Let's discuss all three elements countering the budget:

  • Functionality - this are covers overall management, non-disruptive OS upgrades, point-in-time snapshots, point-in-time clones, replication functionality etc. These are very easy to declare as requirement by the client, and leave very little 'wiggle space' for the storage vendors to try to sell something else or reduce the price at the RFP by reducing .
  • Drive Space and Performance - Here is the conflict between storage vendors and clients: Storage vendors do not sell space and rarely sell performance, they sell hard drives. And everything in their portfolio (cache, slots, licenses) is based on physical drives. So they will always push the client into a 'number of drives' mentality. This is wrong, the client needs to think in terms of useable space and Input/Output Operations per Second (IOPS), because at the end of the day, the servers do not care that you have 20 drives, when they see only 100GB of partition and only 200 IOPS when they need 1000. And here we hit the problem of balance - as you are well aware, a storage can provide different levels of data protection through redundancy or parity, at the cost of physical capacity and performance.
When declaring your useable space, you need to either declare the number of IOPS that it needs to support or (which is very difficult) or to declare a RAID level. Since estimating actual IOPS requirement is difficult, you can always approach it with a 'I need a better functionality then I have at the moment'. This is very easy to achieve with the Wmarow's IOPS calculator:

  1. Input the parameters for number of drives and raid level that is currently servicing your server.
  2. Then input the estimated number of drives and organization (RAID) that you are thinking of buying.
  3. Compare the IOPS results.
  4. If you are migrating more servers to one RAID group, add up all initial IOPS and compare to the one resulting IOPS
  5. You need to achieve a better IOPS result for the target then currently, by at least 50%

The results will vary wildly, based on number and type of drives, as well as RAID level. We have calculated a sample of IOPS results for a 2 TB capacity drive using different RAID levels and disk drives, with an assumption of using a small storage with only 16 slots for disks (click the image for large version):

Please note that the actual IOPS result of a certain storage system may be different in absolute value, because of processor power, advanced algorithms and cache memory. But regardless of these attributes, the relative ratio between the produced IOPS will remain the same - RAID0 will be always 3 times faster then RAID5 on same drives.

Also, please note that no matter what the abilities of the storage system that you are looking at, there are physical limitations to each disk, and these cannot be overcome by any amount of cache, intelligent algorithms or processing power of the storage system.

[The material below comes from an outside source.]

Calculated properties

Within r²SCAN, Zr₄PtAl (I422) is found to have a states at the Fermi level per eV per atom of its element (Zr 4d) of 1.07, a states at the Fermi level per eV per atom of its element (Pt 5d) of 0.26 and a states at the Fermi level per eV per atom of its element (Al 3p) of 0.32. Cu₄Se₅S (Pmmn) was studied in r²SCAN, where its states at the Fermi level per eV per atom of its element (Cu 3d) equals 0.48, its states at the Fermi level per eV per atom of its element (Se 4p) equals 0.70 and its states at the Fermi level per eV per atom of its element (S 3p) equals 0.70. Within r²SCAN, Mn₂₂SiC₆ (Fm3̄m) is found to have a states at the Fermi level per eV per atom of its element (Mn 3d) of 0.81, a states at the Fermi level per eV per atom of its element (Si 3p) of 0.20 and a states at the Fermi level per eV per atom of its element (C 2p) of 0.12. FeRh₆Al₅ (Cmmm) was studied in r²SCAN, where its states at the Fermi level per eV per atom of its element (Fe 3d) equals 0.66, its states at the Fermi level per eV per atom of its element (Rh 4d) equals 0.27 and its states at the Fermi level per eV per atom of its element (Al 3p) equals 0.097. BaVO₃ (Pm3̄m) was studied in r2SCAN+U, where its states at the Fermi level per eV per atom of its element (Ba 5d) equals 0.029, its states at the Fermi level per eV per atom of its element (V 3d) equals 1.04 and its states at the Fermi level per eV per atom of its element (O 2p) equals 0.13. AgZn₇Al₄ (P3̄m1) was studied in r²SCAN, where its states at the Fermi level per eV per atom of its element (Ag 4d) equals 0.031, its states at the Fermi level per eV per atom of its element (Zn 3d) equals 0.008 and its states at the Fermi level per eV per atom of its element (Al 3p) equals 0.24. Po2Se3 (C2/m) was studied in r2SCAN+rVV10, where its states at the Fermi level per eV per atom of its element (Po 6p) equals 0.38 and its states at the Fermi level per eV per atom of its element (Se 4p) equals 0.21. Mg2Ni3Ge2 (R3m) was studied in r²SCAN, where its states at the Fermi level per eV per atom of its element (Ni 3d) equals 0.67, its states at the Fermi level per eV per atom of its element (Ge 4s) equals 0.070 and its states at the Fermi level per eV per atom of its element (Ge 4p) equals 0.48.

In conclusion, since the absolute value of different storage system may be different, what is the best way for a client to be certain that he/she will receive the balance of protection and performance that is needed ? There are two options:
  1. Test the configuration. If someone wants to sell a storage, he/she should be able to create a same configuration storage at a lab environment, and you then generate a full load of performance and load testing of the configuration
  2. Ask for a guarantee - give the salespeople the parameters of the services on the servers (databse, file servers etc.). These can be collected through performance monitor and database tools. Then make the vendor guarantee with financial penalties that any of the functions will perform two times faster (or any other parameter) with the same servers.